The government has reassured farmers and researchers that it will underwrite funding for projects normally financed by the EU, despite the vote for Brexit.
Academic institutions and farmers were becoming concerned that the referendum result would choke off access to specific funding streams.
But in a letter to Brexit secretary David Davis, dated 12 August, the Treasury guarantees that all multi-year projects with signed contracts or funding agreements in place, as well as projects that are signed before the next Autumn Statement, will be fully funded even if they continue after the UK leaves the EU.
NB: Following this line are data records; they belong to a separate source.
First-principles data

* SnCoRh₂ (I4/mmm): PBEsol lattice parameter a 3.995 Å, cell length c 7.137 Å, ρ 11.18 g/cm3, mean nearest-neighbour distance 2.679 Å, minimum distance between any two atoms 2.679 Å [expt.: a = 4.114, c = 6.906 Å (tetragonal, 293 K)]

Computed values

Formula; Symmetry; measured; Theory; Enthalpy of formation [eV per atom]
Ag2LaSe4Sn; #10; -; r²SCAN+rVV10; -0.87
Co3Al3Si; R-3m; -; r2SCAN; -0.41
Ba3Cu2Fe2O5Se2; I4/mmm; -; r2SCAN; -1.90
Br6I2Rb3U; #12; -; r²SCAN+U; -1.59
O8PmSe2Tl; #12; -; r2SCAN; -1.46
P3Ta5; #62; -; r2SCAN; -0.84
NiPt; #2; NiPt (P4/mmm): formation enthalpy = -19 kJ/mol (298 K, calorimetry); r2SCAN; -0.09
Al5IrPtSr; #44; -; r2SCAN; -0.81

Computed values

| formula | case | method | remark | result |
|---|---|---|---|---|
| Si(100)-(2×1):H,OH with one of each on every dimer and all OH along the same edge of the row | C atom (in C2H4O; bonded to 3 H and C) of reacted MeCHO (inserted into a surface Si-Si bond), coverage 0.85 × 10¹⁴ cm⁻² | HSE06 ΔSCF on r²SCAN+rVV10 geometries | not checked against measurements; other products may be lower | core-level C 1s binding-energy shift (relative to C bonded to 3 H and C in gaseous MeCHO) -2.12 eV |
| bare Ru(0001) | C atom (bonded to 2 H, N and C; C-N 1.45 Å, C-C 1.53 Å) of intact adsorbed Hf(NEtMe)4, coverage 0.63 per nm² | PBEsol ΔSCF on r²SCAN+rVV10 geometries | not checked against measurements; the hole is probably overscreened in this small cell; a charge-transfer final state, so the main line may lie higher | core-level C 1s binding-energy shift (relative to C bonded to 2 H, N and C in gaseous Hf(NEtMe)4, after adding the adsorbate-free surface's work function) 0.38 eV |
| α-cristobalite SiO$_{2}$(101) slab with single (Q3) silanols at a coverage of 4.9 nm⁻² | C atom (in C2H6Al; bonded to 3 H and Al; one of 2 alike) of the adsorbed product of the step O-SiMe3* + Al2Me6 → O-Al2Me5* + SiMe4 (earlier: SiMe3(NMe2) binds at O-H and loses NMe2 as HNMe2), coverage 0.61 × 10¹⁴ cm⁻² | r²SCAN ΔSCF on r²SCAN+rVV10 geometries | not checked against measurements; the product may have lower forms | core-level C 1s binding-energy shift (relative to C bonded to 3 H and Al in gaseous Al2Me6) -0.31 eV; initial-state part of the C 1s shift (relative to C bonded to 3 H and Al in gaseous Al2Me6) 0.21 eV; final-state (screening) part of the C 1s shift (relative to C bonded to 3 H and Al in gaseous Al2Me6) -0.52 eV |
| bare β-Si3N4(0001) | C atom (in C2H5S; bonded to 2 H, C and S) of reacted EtSH (split into C2H5S (on N and Si) and H (on Si)), coverage 0.67 per nm² | r²SCAN ΔSCF on r²SCAN+rVV10 geometries | not checked against measurements; the surface is metastable, as it has a lower form; other products may be lower | core-level C 1s binding-energy shift (relative to C bonded to 2 H, C and S in gaseous EtSH) -0.61 eV; initial-state part of the C 1s shift (relative to C bonded to 2 H, C and S in gaseous EtSH) 1.05 eV; final-state (screening) part of the C 1s shift (relative to C bonded to 2 H, C and S in gaseous EtSH) -1.66 eV |
| hydroxylated monoclinic HfO2(-111), with 2.3 terminal OH and 2.3 bridging OH per nm² | C atom (bonded to 2 H and 2 C) of intact adsorbed Si(nPr)(OMe)3, coverage 0.76 per nm² | r²SCAN ΔSCF on r²SCAN+rVV10 geometries | not checked against measurements | core-level C 1s binding-energy shift (relative to C bonded to 2 H and 2 C in gaseous Si(nPr)(OMe)3) -1.24 eV; initial-state part of the C 1s shift (relative to C bonded to 2 H and 2 C in gaseous Si(nPr)(OMe)3) -0.11 eV; final-state (screening) part of the C 1s shift (relative to C bonded to 2 H and 2 C in gaseous Si(nPr)(OMe)3) -1.13 eV |
| 0.5 ML O(3-fold hollow)/Mo(110)-(2×1) | C atom (bonded to 3 H and Si; one of 3 alike) of intact adsorbed SiMe3(OMe), coverage 0.89 × 10¹⁴ cm⁻² | PBEsol ΔSCF on r²SCAN+rVV10 geometries | not checked against measurements; at best metastable, as a reacted form is lower | core-level C 1s binding-energy shift (relative to C bonded to 3 H and Si in gaseous SiMe3(OMe), after adding the adsorbate-free surface's work function) -0.55 eV |
| hydroxylated alpha-phase Al$_{2}$O$_{3}$ (0001) with 15.3 × 10¹⁴ bridging OH groups per cm² | C atom (in a molecule with no bond to the surface; bonded to 3 H and O) of intact adsorbed MeOH, coverage 0.73 × 10¹⁴ cm⁻² | r²SCAN ΔSCF on r²SCAN+rVV10 geometries | not checked against measurements | core-level C 1s binding-energy shift (relative to C bonded to 3 H and O in gaseous MeOH) -1.44 eV; initial-state part of the C 1s shift (relative to C bonded to 3 H and O in gaseous MeOH) -0.36 eV; final-state (screening) part of the C 1s shift (relative to C bonded to 3 H and O in gaseous MeOH) -1.08 eV |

DFT results

GePt3 [I4/mcm, no. 140] was studied in revTPSS, where its calculated E_gap equals 0.00 eV.
In the lab, unstrained O4Sn2Ti (P42/mbc) shows a band gap of 1.5 eV (powder, surface photovoltage spectroscopy). O4Sn2Ti [P4_2/mbc, no. 135] (+3% isotropic strain within the (001) plane) was studied in PBE0, where its calculated E_gap equals 2.85 eV.
Within HSE, CdPb2S5Sn2 [R-3m, no. 166] is found to have a calculated E_gap of 0.65 eV.
In experiments on unstrained W (Im-3m), the band gap is 0 eV (a metal, no gap). W ([110] axis strained by -1.5%, remaining dimensions unchanged) was studied in HSE, where its calculated E_gap equals 0.00 eV.
Within HSE03, AuBiGe4Sb4 [P2, no. 3] (at 3 GPa) is found to have a calculated E_gap of 0.00 eV.
Within optB86b-vdW, CSi2Sn9 [P3m1, no. 156] is found to have a calculated E_gap of 0.00 eV.
Within HSE, GdTe2 [P4/nmm, no. 129] is found to have a calculated E_gap of 0.00 eV.
CoIr3 [Imm2, no. 44] (moments aligned ↑↑↓) was studied in HSE, where its calculated E_gap equals 0.00 eV.
Within optB88-vdW, SeSn2 [P6_3/mmc, no. 194] is found to have a calculated E_gap of 0.00 eV.
Ag2HgSSnTe3 [Cm, no. 8] (-1.6% isotropic strain within the (010) plane) was studied in GGA-PBEsol, where its calculated E_gap equals 0.00 eV.
When unstrained AuSn (B8_1, P63/mmc) is measured, the band gap is 0 eV (a metal, no gap). Within HSE, delta-AuSn ([0001] axis strained by +1.5%, remaining dimensions unchanged) is found to have a calculated E_gap of 0.00 eV.
Within HSE, Pb4Si3Sn5 [P3m1, no. 156] ((11-20) biaxial strain, ε∥ = +3%, ε⊥ = 0) is found to have a calculated E_gap of 0.00 eV.
Within v2-sregTM, Ge2NbSi2W [C2/m, no. 12] is found to have a calculated E_gap of 0.00 eV.
Within LDA, MnPt4Zn [P4/mmm, no. 123] (remark: not the ground state) is found to have a calculated E_gap of 0.00 eV.
Measurements on HfO4Si (amorphous) find a band gap of 6.0 eV. Within DD-PBE0, HfO4Si [Cmmm, no. 65] is found to have a calculated E_gap of 4.14 eV.
Within HISS, Sn4SSe6Te [P3m1] (+3% uniaxial strain along [11-20]) is found to have a calculated E_gap of 0.00 eV.
CaBi2GeO6 [R3] (on the lattice of CaBi2NbO6) was studied in QSGW, where its calculated E_gap equals 4.65 eV.
When unstrained AgIn2 (C16, I4/mcm) is measured, the band gap is 0 eV (a metal, no gap). Within GGA-PBEsol, CuAl2-type AgIn2 (-1.5% axial strain in the [001] direction) is found to have a calculated E_gap of 0.00 eV.
delafossite AlCuO2 [R-3m, no. 166] (+2% axial strain in the [0001] direction) was studied in r²SCAN, where its calculated E_gap equals 2.03 eV.
Within r²SCAN, NbRh2Ru2W [Imm2, no. 44] is found to have a calculated E_gap of 0.00 eV.
Within mBEEF, Ge3Se3Sn2Te2 [R-3m, no. 166] (remark: doubtful: the gap is so narrow that the bands may be crossed or inverted) is found to have a calculated E_gap of 0.08 eV.
K2O4U [I4/mmm, no. 139] (+3% isotropic strain within the (100) plane) was studied in HSE, where its calculated E_gap equals 3.90 eV.
CrMn8 [I4/mmm, no. 139] was studied in GGA-PBEsol, where its calculated E_gap equals 0.00 eV.
Ge6SSe3Te2 [P3m1] (+1% biaxial strain in the (0001) plane) was studied in HSE, where its calculated E_gap equals 0.83 eV.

These include projects funded by the European Structural and Investment Funds (ESIFs) and administered by the government, such as agri-environment and regional development schemes. The latter include flood defence projects.
But the pledge is only a short-term one. In the medium term, the Treasury says it will “work with departments, local enterprise partnerships and other relevant stakeholders to put in place arrangements for considering those ESIF projects that might be signed after the Autumn Statement but while we still remain a member of the EU”.
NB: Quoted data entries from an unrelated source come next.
{"formula": "RbAgTe", "sg": "#187", "xc": "PET-OMAD-S (machine-learned potential)", "remark": "without LO-TO splitting", "highest Γ-point phonon frequency [1/cm]": 142}
{"formula": "TiRhCuAl", "sg": "#216", "xc": "hybrid DFT (HSE06)", "density of electronic states g(E) within roughly 0.2 eV on either side of the Fermi level [states/eV per atom]": 0.604, "mean magnitude of the group velocity on the Fermi surface [10⁵ m/s]": 3.913, "VRH shear modulus G [GPa]": 59.91, "Young's modulus E in the Hill approximation [GPa]": 161.4, "elastic stiffness constant C11 [GPa]": 216.9, "elastic stiffness constant C12 [GPa]": 155.7}
{"formula": "hexagonal molybdenum phosphide", "case": "+1.5% shear, axes [0001] and [11-20]", "xc": "PET-MAD-S 1.6 (machine-learned potential)", "remark": "without LO-TO splitting", "highest Γ-point phonon frequency [1/cm]": 375, "experiment": "unstrained MoP (P-6m2): highest zone-centre phonon = 409 cm⁻¹ (single crystal, Raman at room temperature)"}
{"formula": "Fe2Co3Ge", "sg": "P-3m1", "case": "-3% uniaxial strain along [0001]", "xc": "MACE-MPA-0 (machine-learned potential)", "minimum optical phonon frequency ω_min at the Γ point (imaginary modes negative) [1/cm]": 142.4}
Computed values

At the r²SCAN level, orthorhombic Pd2B (space group #58) shows a formation energy from the elements of -0.28 eV per atom.
At the r²SCAN level, orthorhombic CsNa3BaO3 (space group #44) shows a theoretical density of 4.12 g/cm³ and a cohesive energy (E_coh) of 3.30 eV per atom.
According to HSE (33% exact exchange) with charged-cell correction, SnS, doped with 10^19.1 cm⁻³ Li, grown at 400 °C with anion share 1 has an acceptor energy level of 0.00139 eV.
At the r²SCAN level, ZrIr3Pt2Al2 (space group P4/mmm) shows a formation energy from the elements of -1.00 eV per atom.
At the r2SCAN+rVV10 level, Li4TiS4 (space group I-42m) shows a theoretical density of 1.87 g/cm³, an energy relative to competing phases of 58 meV/atom and a cohesive energy (E_coh) of 4.12 eV per atom.
According to PBE-D3(BJ), the CAN-structured AlPO4 molecular sieve under 6 bar at 480 K has an energy relative to quartz of 10.4 kJ/mol per T.
At the PBE level, the tetragonal Y2MgGa2 (201) surface (space group #127) shows a γ_surf of 1.05 J/m².
At the r²SCAN level, the (101) surface of PdAc2O4 (space group I4/mmm) shows a γ_surf of 0.99 J/m².
According to r²SCAN, orthorhombic CuAlTe2 (copper aluminum ditelluride) (space group #33) has a theoretical density of 5.24 g/cm³, an energy relative to competing phases of 8 meV/atom and a cohesive energy (E_coh) of 3.42 eV per atom. When CuAlTe2 (chalcopyrite, I-42d) is measured, the density is 5.5 g/cm³.
At the PBE level, CsOs2P2 (space group I4/mmm) shows a net spin moment of 0.00 μ_B/atom.
At the r2SCAN+rVV10 level, Cs3Ta6Sn2Sb8 (space group R-3m) shows a formation energy from the elements of -0.35 eV per atom.
According to our DFT code (PBE), Os3Pd-covered Os(0001) at P = 100 Pa and T = 150 °C has an energy of the most favorable exchange with the second layer of 1.20 eV, a forward barrier of the O + H step of 1.72 eV, a barrier height for OH + H of 0.96 eV and a log10 of the cleaning time in s of 6.64.
At the VASP (HSE06 on PBE+U geometries) level, the Ca-doped Ga17In19N36 layer with a thickness of 10 nm shows an Et − Ev of 0.5157 eV, a log10 of the SRH recombination lifetime of -7.48 s and a log₁₀ IQE at 10 A/cm² of 0.703 %.
At the DFT code (PBEsol) level, HfO2: monoclinic HfO2 with 1 O and 4 H added, in charge state +2, structure 6d997c shows a ΔE vs. initial structure of -0.16 eV.
At the r2SCAN+rVV10 level, orthorhombic La2RhPtH (space group #38) shows a calculated E_gap of 0.00 eV.
At the DFT code (PBEsol) level, Si: silicon with 1 C, 1 O and 1 H added, in charge state −1, structure 85fb9e shows a ΔE vs. initial structure of -1.77 eV.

On funds awarded directly by the European Commission, such as Horizon 2020 and EU LIFE, the government said businesses and universities should “continue to bid” and that it would work with the commission to “ensure payment when funds are awarded”. There had been concern that UK researchers would be frozen out of these bids, even while the UK remains a member of the EU, although some projects have been successful.
The Treasury has now pledged to underwrite these payments: “The UK will continue to be a world leader in international research and innovation collaboration, and we expect to ensure that close collaboration between the UK and the EU in science continues.”
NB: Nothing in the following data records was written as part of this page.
Calculations on Ni3Ge (P63/mmc) with DFT-LDA (remark: without LO-TO splitting) yield a top zone-centre optical mode of 317 cm⁻¹.
Calculations on Ba$_4$S$_3$O (C2/m) (lattice fixed to that of Ra$_4$S$_3$O) with DFT (PBEsol) (remark: without LO-TO splitting) yield a top zone-centre optical mode of 252 cm⁻¹.
Calculations on WC-type RuB (ε$_{biax}$ = +2.4% in the (11-20) plane) with DFT (PBEsol) (remark: without LO-TO splitting) yield a top zone-centre optical mode of 520 cm⁻¹.
Calculations on zinc-blende GaN (at 12 GPa) with r2SCAN meta-GGA (remark: without LO-TO splitting) yield a top zone-centre optical mode of 590 cm⁻¹. When GaN (F-43m) at ambient pressure is measured, the highest zone-centre phonon is 552 cm⁻¹.
With BEEF-vdW, we obtain for Ca$_2$BiSb$_2$ (Immm) (remark: without LO-TO splitting) a top zone-centre optical mode of 167 cm⁻¹.
Calculations on Na$_8$SF$_6$ (R-3) (lattice fixed to that of Ag$_8$SF$_6$) with PET-MAD-S 1.6 (machine-learned potential) (remark: without LO-TO splitting) yield a top zone-centre optical mode of 349 cm⁻¹.
With DFT-LDA, we obtain for CsCl-type KH (ε$_{biax}$ = +2.4% in the (001) plane) (remark: without LO-TO splitting) a top zone-centre optical mode of 443 cm⁻¹.
With PET-OMat-S (machine-learned potential), we obtain for CuAl2-type FeGe$_2$ (under uniaxial strain of -0.8% in the [001] direction) (remark: without LO-TO splitting) a top zone-centre optical mode of 296 cm⁻¹.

DFT results

PBEsol gives Ge$_2$CO$_6$ (space group No. 5) (shear strain of +1.5% between the [010] and [100] directions) a hole mass (harmonic mean over directions) of 3.599 m_e, an energy relative to the unstrained cell of 0.264 meV/atom and a shear stress of 0.510 GPa. LDA gives Sn$_2$VS$_3$Se$_3$ (space group No. 156) (uniaxial strain ε = -1.2% along [1$\bar{1}$00]) a density of states within about 0.2 eV of the Fermi level of 0.261 states/eV per atom, a spin polarisation near the Fermi level of 67.06 % and a largest spin moment on one atom of 1.106 μB. PBEsol gives CrNaTeS$_4$ (space group No. 10) (uniaxial strain ε = -4.5% along [010]) a largest spin moment on one atom of 2.663 μB. PBE+D3(BJ) predicts that PtSTe (space group No. 8) has a density of 9.242 g/cm³, a mean distance to the nearest neighbour of 2.502 Å, a lattice constant a of 10.16 Å, a lattice constant b of 7.617 Å, a lattice constant c of 8.289 Å and a β of the conventional cell of 127.3 °. GLLB-SC gives SnTiS$_4$ (space group No. 156) (external pressure of 1.5 GPa) a mean electron effective mass of 0.73 electron masses. As measured, Bi2MnCa (P4/nmm) has an ordered moment of 3.73 μB (for Mn, 10 K, neutron powder diffraction). LDA (VWN) gives Bi$_2$MnCa (space group No. 129) a density of states within about 0.2 eV of the Fermi level of 0.387 states/eV per atom and a largest spin moment on one atom of 3.566 μB. MACE-MPA-0 (machine-learned potential) predicts that V$_4$C (space group No. 221) has a formation energy of -0.13 eV per atom. PBE predicts that In$_7$PAs$_3$Sb$_3$ (space group No. 44) (-3% (001) biaxial strain) has a lattice constant a of 4.361 Å, a lattice constant b of 4.361 Å, a lattice constant c of 45.70 Å, a density of 5.443 g/cm³, a mean distance to the nearest neighbour of 2.693 Å and a shortest distance from As to its first shell of neighbours of 2.676 Å. r2SCAN gives ordered Sn$_{0.5}$Ge$_{0.5}$O$_2$ (space group No. 166) (lattice parameters set to SnSiO$_4$ values) a mean distance to the nearest neighbour of 1.713 Å and a mean distance from the Ge site to its 4 nearest neighbours of 1.668 Å. PET-MAD-S 1.6 (machine-learned potential) gives Li$_4$AsF (space group No. 166) an elastic constant C11 of 74.56 GPa, an elastic constant C12 of 22.15 GPa, an elastic constant C13 of 30.34 GPa, an elastic constant C33 of 79.65 GPa and an elastic constant C44 of 26.35 GPa. In experiments on unstrained In0.5Ga0.5P (alloy, F-43m), the band gap is 1.85 eV (direct). GW (G0W0 from PBE) predicts that ordered In$_{0.5}$Ga$_{0.5}$P (space group No. 156) (-1.6% (0001) biaxial strain) has a calculated smallest direct gap of 1.420 eV. rev-vdW-DF2 gives FePTe$_3$ (space group No. 12) a volume of 24.3 Å³ per atom. LDA predicts that Fe$_4$NiCo$_3$ (space group No. 229) has a density of states within about 0.2 eV of the Fermi level of 1.221 states/eV per atom, a spin polarisation near the Fermi level of -74.13 % and a largest spin moment on one atom of 2.639 μB. SevenNet-0 (machine-learned potential) gives LiY3Pd2Zn2 (space group R-3m) an elastic constant C44 of 19.46 GPa. In the lab, unstrained GeO2 (rutile-type, P42/mnm) shows a highest zone-centre phonon of 873 cm⁻¹ (300 K, micro-Raman spectroscopy). PET-OMAD-S (machine-learned potential) gives rutile GeO$_2$ (uniaxial strain ε = -1.2% along [001]) (remark: without LO-TO splitting) a highest zone-center phonon frequency of 813 cm⁻¹. PET-OMat-S (machine-learned potential) gives Mg$_3$YSi$_2$ (space group No. 191) a volume of 20.6 Å³ per atom.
{"formula": "Re2Co3Zn", "sg": "P-3m1", "xc": "BLYP", "remark": "doubtful: it includes the strain energy of another functional's geometry", "formation energy [eV/atom]": 0.18}
{"formula": "PdPt3Al8", "sg": "Pm-3m", "xc": "SevenNet-l3i5 (machine-learned potential)", "formation energy [eV/atom]": -0.85}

With r2SCAN+SOC, we obtain for ZrPd3 [I4/mmm] a formation energy of -0.80 eV atom⁻¹. Experimentally, ZrPd3 (P63/mmc) has a formation enthalpy of -337.6 kJ/mol (powder, direct synthesis calorimetry). With PBEsol, we obtain for SrNiLiGa [R3m] a formation energy of -0.26 eV atom⁻¹. With PBEsol, we obtain for Mn5Al3 [Im-3m] a formation energy of -0.13 eV atom⁻¹. Calculations on IrRhSn4 [P4/mmm] with PET-OMat-S (machine-learned potential) yield a formation energy of -0.36 eV atom⁻¹. With PBEsol, we obtain for BiAlO3 [Cm] a formation energy of -2.15 eV atom⁻¹. Calculations on Ru3Zn2Si [Cmmm] with HSE06 yield a formation energy of -0.26 eV atom⁻¹. Calculations on Y2In3Al3 [Pmmm] with r2SCAN+SOC yield a formation energy of -0.45 eV atom⁻¹. Calculations on Lu2Zr2O7 [C2/m] with optB86b-vdW (remark: doubtful: it includes the strain energy of another functional's geometry) yield a formation energy of -3.61 eV atom⁻¹. With PET-OMAD-S (machine-learned potential), we obtain for Zn4SSeTe2 [I-42m] a formation energy of -0.54 eV atom⁻¹. With HSE06, we obtain for Li5CuO4 [C2/m] a formation energy of -1.60 eV atom⁻¹. With GAM, we obtain for Be2GePbP4 [I-4] a formation energy of 0.20 eV atom⁻¹. With SevenNet-l3i5+D3(BJ) (machine-learned potential), we obtain for CsAuO2 [C2/m] a formation energy of -0.70 eV atom⁻¹. With vdW-DF3-opt2, we obtain for NbAl3 [P63/mmc] a formation energy of -0.23 eV atom⁻¹. In experiments on NbAl3 (I4/mmm), the formation enthalpy is -28.4 kcal/mol (298 K). Calculations on Ga7P2As4Sb [R3m] with SG4 (remark: doubtful: it includes the strain energy of another functional's geometry) yield a formation energy of -0.24 eV atom⁻¹. Calculations on In5N3As2 [C2] with PBEsol yield a formation energy of 0.04 eV atom⁻¹. Calculations on CaHgF4 [P4/mmm] (SL with (m, n) = (1, 1)) with RPA@r2SCAN yield a formation energy of -2.84 eV atom⁻¹.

The UK’s seven research councils welcomed the move, saying the success of UK research is dependent on its best researchers collaborating with partners and sharing facilities across international boundaries. “Clarification of the status of UK applicants to Horizon 2020 funding will allow UK researchers and their partners to continue to bid with confidence,” they said.
On the Common Agricultural Policy (CAP), the Treasury says farmers will get the same level of funding they would have received until 2020 and it is “considering the options for long-term reform beyond that point”.
The National Farmers Union (NFU) said the announcement had given farmers much-needed certainty: “This should mean that farmers can count on receiving the Basic Payment Scheme through to 2020 and that agri-environment schemes already in place are guaranteed through to their conclusion.”
The Wildlife Trusts also voiced their support, saying agri-environment schemes are a vital way of supporting farmers and landowners who want to help wildlife. “We would like to see them kept open for as long as possible and until a replacement scheme, at least as good as what we currently have but preferably better, is operative.”
The Treasury says it will “consult closely with stakeholders to review all EU funding schemes in the round, to ensure that any ongoing funding commitments best serve the UK‘s national interest, while ensuring appropriate investor certainty”.
The administration of EU funding is largely a devolved matter and the Treasury says it will offer the devolved administrations the “same level of reassurance as we are offering to UK government departments in relation to programmes they administer but for which they expected to rely on EU funding”. It will work closely with them on future funding arrangements.